The Washington Consensus: Journalism and the Making of the Postwar World Order

This event has passed.

University Club, Room 212
@ 3:30 pm - 5:00 pm

Black and White image of a long table with many men in suits seated around the table, looking at the camera
In October 1945, Washington newsmen throw a banquet for Admiral Ernest King to thank him for attending background dinners during World War II. Image credit: Joseph C. Harsch Papers, Wisconsin Historical Society.

Monday Seminar:

Kathryn McGarr

Resident Fellow (2019-2020)

School of Journalism and Mass Communication, UW-Madison

 

The Washington Consensus is the history of reporters who covered U.S. foreign policy in the 1940s and 1950s. My project pays particular attention to the social networks that fostered consensus reporting and the importance of World War II to institutionalizing those networks.
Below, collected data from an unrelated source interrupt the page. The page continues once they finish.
Output of a DFT surrogate for materials that may not exist:

compound	symmetry	case	functional	remark	result
Ga<sub>2</sub>CoSe<sub>4</sub>	I-4	-	ML-DFT (r2SCAN)	without LO-TO splitting	maximum zone-center phonon frequency (no LO-TO splitting) 255 cm⁻¹
GaAs/GaAs0.9375Sb0.0625 on GaAs(001)	-	-	ML-HSE06+SOC	this method failed a lab check	valence band step from the second layer to the first layer -0.12 eV
fcc aluminum	-	dilute limit of Ga doping	ML-DFT (r2SCAN)	-	heat of solution ΔH<sub>sol</sub> from the pure element 0.30 eV
NiGeTe	P2<sub>1</sub>3	-	ML-DFT (r2SCAN)	-	ΔH<sub>f</sub> -0.15 eV per atom
FePtF<sub>7</sub>	P2<sub>1</sub>/c	-	ML-DFT (r2SCAN)	-	m<sub>h</sub> 9.9 m₀
Ti<sub>6</sub>FeO<sub>12</sub>	C2/m	-	ML-DFT (r2SCAN)	-	shear modulus 75 GPa
TaHfLuO<sub>6</sub>	P2<sub>1</sub>2<sub>1</sub>2<sub>1</sub>	-	ML-HSEsol	-	predicted band-gap energy 5.93 eV
platinum sesquisulfide	R-3m	single Pt ↔ S site swap, charge: 0	ML-DFT (r2SCAN)	-	formation energy of a close antisite pair 2.91 eV
WSe<sub>2</sub> monolayer/Ti(0001)	-	-	ML-r2SCAN+rVV10 with HSE06 band edges	this method failed a lab check	n-type barrier height 0.75 eV
Al<sub>15</sub>SiSe<sub>6</sub>Te<sub>10</sub>	R3m	-	ML-DD-RSH-CAM with spin-orbit coupling	-	predicted band-gap energy 1.56 eV
C<sub>15</sub>H<sub>18</sub>N<sub>2</sub>O<sub>2</sub>S (10-1) surface	P-1	-	ML-DFT (r2SCAN)	-	E<sub>vac</sub> − E<sub>VBM</sub> 5.15 eV
Sb<sub>2</sub>O<sub>5</sub> on top of GaN	-	-	ML-r2SCAN with hybrid band edges	a learned potential made the glass; this method failed a lab check	conduction band offset (CBO, barrier for electrons) -0.52 eV
nickel germanate	I4<sub>1</sub>/amd	V<sub>Ni</sub><sup>0</sup>, nickel chemical potential at its upper limit	ML-DFT (r2SCAN)	-	defect formation enthalpy ΔH<sub>f</sub> 4.46 eV
silicon hafnium oxynitride glass (Si<sub>0.7</sub>Hf<sub>0.3</sub>O<sub>0.706</sub>N<sub>0.863</sub>)	-	-	ML-r2SCAN+rVV10	a learned potential made the glass	gravimetric density 5.04 g/cm^3
gold(I,III) chloride	P-1	-	ML-hybrid DFT (HSE06)	-	predicted band-gap energy 1.50 eV
P63/mmc GaS(0001) on C2/c Nb2O5(100)	-	-	ML-r2SCAN+rVV10 with HSE06 band edges	-	valence band step from the substrate to the film 2.60 eV
Fe<sub>4</sub>Mn<sub>4</sub>Sc<sub>2</sub>Ba<sub>7</sub>O<sub>24</sub>	P2/c	-	ML-r2SCAN+U	-	B<sub>0</sub> 137 GPa
Fd-3m YNi2(100) on P63/mmc AuSn(10-10)	-	-	ML-r2SCAN+rVV10	this method failed a lab check	work of separation 2.75 J/m2
K2CdTe4	I41/amd	-	ML-HSE06 with spin-orbit coupling where it matters, over all directions	-	average electron effective mass 0.35 m₀
indium	Fd-3m	dilute limit of Pd doping	ML-DFT (r2SCAN)	-	heat of solution ΔH<sub>sol</sub> from the pure element -0.50 eV
Na<sub>4</sub>Fr<sub>2</sub>AsCl<sub>3</sub>F<sub>12</sub>	Pmma	fluorine vacancy diffusion, ion charge: -1, path: the easiest	ML-r2SCAN on a learned potential's paths	-	migration barrier 0.31 eV
Se<sub>0.59</sub>As<sub>0.2</sub>Ge<sub>0.13</sub>Ga<sub>0.08</sub> glass	-	-	an ML model of a learned potential	-	specific mass 4.27 g/cm^3
Pt<sub>7</sub>IrW	Fmm2	-	ML-DFT (LDA)	-	ΔH<sub>f</sub> -0.16 eV per atom
Al<sub>2</sub>NbC<sub>3</sub>	P3	single Nb ↔ Al site swap, charge: 0	ML-r2SCAN+rVV10	-	formation energy of a close antisite pair 1.31 eV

I argue that the exclusive information economy that reporters actively built and maintained in this period — centered on background dinners, stag banquets, and epistolary networks — created an appearance of Cold War consensus about America’s leadership position in a new postwar world order.

 

Kathryn McGarr is an assistant professor in the School of Journalism and Mass Communication at the University of Wisconsin-Madison. She is currently working on a book about reporters in Washington in the mid-twentieth century, examining the ways in which social networks and professional practices shaped foreign policy discourse. She earned her Ph.D. in history from Princeton University, an M.S. in journalism from Columbia University, and a B.A. in history from Stanford. She is the author of the political biography The Whole Damn Deal: Robert Strauss and the Art of Politics (Public Affairs, 2011).